Sunday, April 22, 2007
Our second outing in Lima with the Sherpani took us to the famed Plaza San Martin named for Jose San Martin who, in 1821, entered Lima and formally declared independence. After being educated in Spain, San Martin rose to prominence in his home country of Argentina when he returned to lend his efforts to South America's fight for independence from Spain. He helped liberate both Argentina and Chile before seizing power in Peru. Eventually he was appointed Protector of Peru and ultimately became the country's first President. Early in his presidency, San Martin met with the great liberator of the North, Simon Bolivar. As a result of this meeting, San Martin mysteriously resigned his positions in the government and the army and sailed for France where he died in 1850. Bolivar finished the complete liberation of Peru and eventually the Congress voted to name part of Peru in his honor (i.e. Bolivia).
There are numerous monuments to Bolivar throughout Peru, but the Plaza San Martin is rightfully dedicated to the man who first fought to wrest Peru from Spain. In the center of the plaza is a large bronze statue of San Martin erected on the hundredth anniversary of Martin's arrival in Peru. On the base of the monument is a statue of Madre Patria, the symbolic mother of Peru. Notice on her head sits a llama. The original commission called for her to have a crown of flames. The Spanish word for flame is llama and clearly something was lost in the translation. The plaza is surrounded on 3 sides by large french-style buildings. One of the more famous of these is the Gran Hotel Bolivar -- famous mostly not for its beautiful architecture but for its luxurious bar and pisco sours (a uniquely Peruvian drink). Before leaving the plaza, we ate lunch at El Estadio Futbol Club -- a delightfully cool (it was a very hot day), soccer-themed restaurant. The food was also good and reasonably priced even though the restaurant was clearly a tourist trap. From the plaza we walked down the pedestrian street Jiron de la Union that connects the Plaza San Martin with the better known Plaza de Armas.
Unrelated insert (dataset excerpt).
[-6.189, 6.646, 16.273], [-9.035, 9.591, 16.392], [-5.132, 9.515, 16.409], [-0.346, 0.919, 16.388], [-4.352, 11.486, 16.855], [-7.229, 14.38, 16.826], [1.421, 5.683, 16.75], [-1.476, 8.574, 16.768], [-7.072, 10.358, 16.864], [1.608, 1.68, 16.832], [-1.312, 4.545, 16.749], [-4.189, 7.438, 16.77], [-4.925, 12.504, 18.349], [3.748, 3.833, 18.313], [0.838, 6.698, 18.243], [-2.057, 9.586, 18.269], [-6.051, 9.771, 18.352], [-8.941, 12.665, 18.325], [-0.297, 3.976, 18.257], [-3.185, 6.864, 18.254], [-4.068, 10.57, 18.833], [-6.964, 13.455, 18.802], [1.685, 4.758, 18.725], [-1.2, 7.645, 18.74], [-7.986, 10.632, 18.835], [0.688, 1.966, 18.812], [-2.232, 4.829, 18.726], [-5.128, 7.707, 18.738], [-7.139, 8.69, 19.313], [-10.028, 11.583, 19.284], [-1.378, 2.895, 19.225], [-4.272, 5.776, 19.223], [-6.008, 11.422, 19.314], [2.662, 2.745, 19.276], [-0.245, 5.612, 19.219], [-3.138, 8.5, 19.231], [-7.713, 9.707, 20.809], [0.955, 1.039, 20.766], [-1.952, 3.914, 20.71], [-4.85, 6.793, 20.724], [-4.988, 10.841, 20.8], [-7.881, 13.729, 20.773], [0.777, 5.042, 20.718], [-2.127, 7.924, 20.714], [-6.855, 7.778, 21.302], [-9.756, 10.659, 21.244], [-1.098, 1.973, 21.195], [-4.004, 4.851, 21.188], [-6.918, 11.698, 21.302], [1.746, 3.023, 21.258], [-1.161, 5.898, 21.2], [-4.071, 8.763, 21.192], [-6.071, 9.757, 21.767], [-8.966, 12.64, 21.734], [-0.31, 3.959, 21.686], [-3.208, 6.832, 21.675], [-4.943, 12.483, 21.788], [3.726, 3.808, 21.722], [0.825, 6.683, 21.677], [-2.085, 9.563, 21.687], [-6.64, 10.77, 23.27], [2.015, 2.088, 23.217], [-0.891, 4.969, 23.176], [-3.794, 7.854, 23.184], [-7.783, 8.045, 23.276], [-10.674, 10.929, 23.218], [-2.015, 2.255, 23.173], [-4.925, 5.125, 23.166]]}}], "notes_on_the_results": {"notes": ["in cell 1 the two interfaces together are rich in the semiconductor's anions, as the search could choose among a face's endings and add atoms; a real contact with fewer to draw on could have another barrier", "the search could add or remove atoms at the chemical potentials given, as if from a reservoir, and the interface energy includes what that gained; had the two crystals been their only source, with pure elements left over, the same cells would give 2.08 J/m², or less if those elements reacted in turn"]}, "run_times": ["structure search with the learned potential PET-MAD, 7 runs (132 to 256 atoms): 721 to 1,122 s each on 16 vCPUs (AMD EPYC, Intel Xeon).", "r²SCAN relaxation in our DFT code (247 atoms): 509 s on 16 vCPUs (Intel Xeon).", "r²SCAN single point in our DFT code (247 atoms): 333 s on 60 vCPUs (AMD EPYC)."]}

Along the way we passed Iglesia de la Merced, the first house of worship built in Lima. It was built by Hernando Pizarro (brother of Francisco Pizarro, the Spanish explorer who conquered the Incas and founded Lima in 1535) on the site where religious services were first held. The current structure was finished in 1704 and the facade was built in the baroque style. The interior of the church is equally intricate but too dark for our camera to do it justice. After the church, we visited the Correo Central (the post office). The exterior is surprisingly intricate and reminded us of the Old Post Office in Washington, DC which I have always thought looked more like a Gothic cathedral than a place to buy stamps. There is a small museum in the building, but it was underwhelming at best.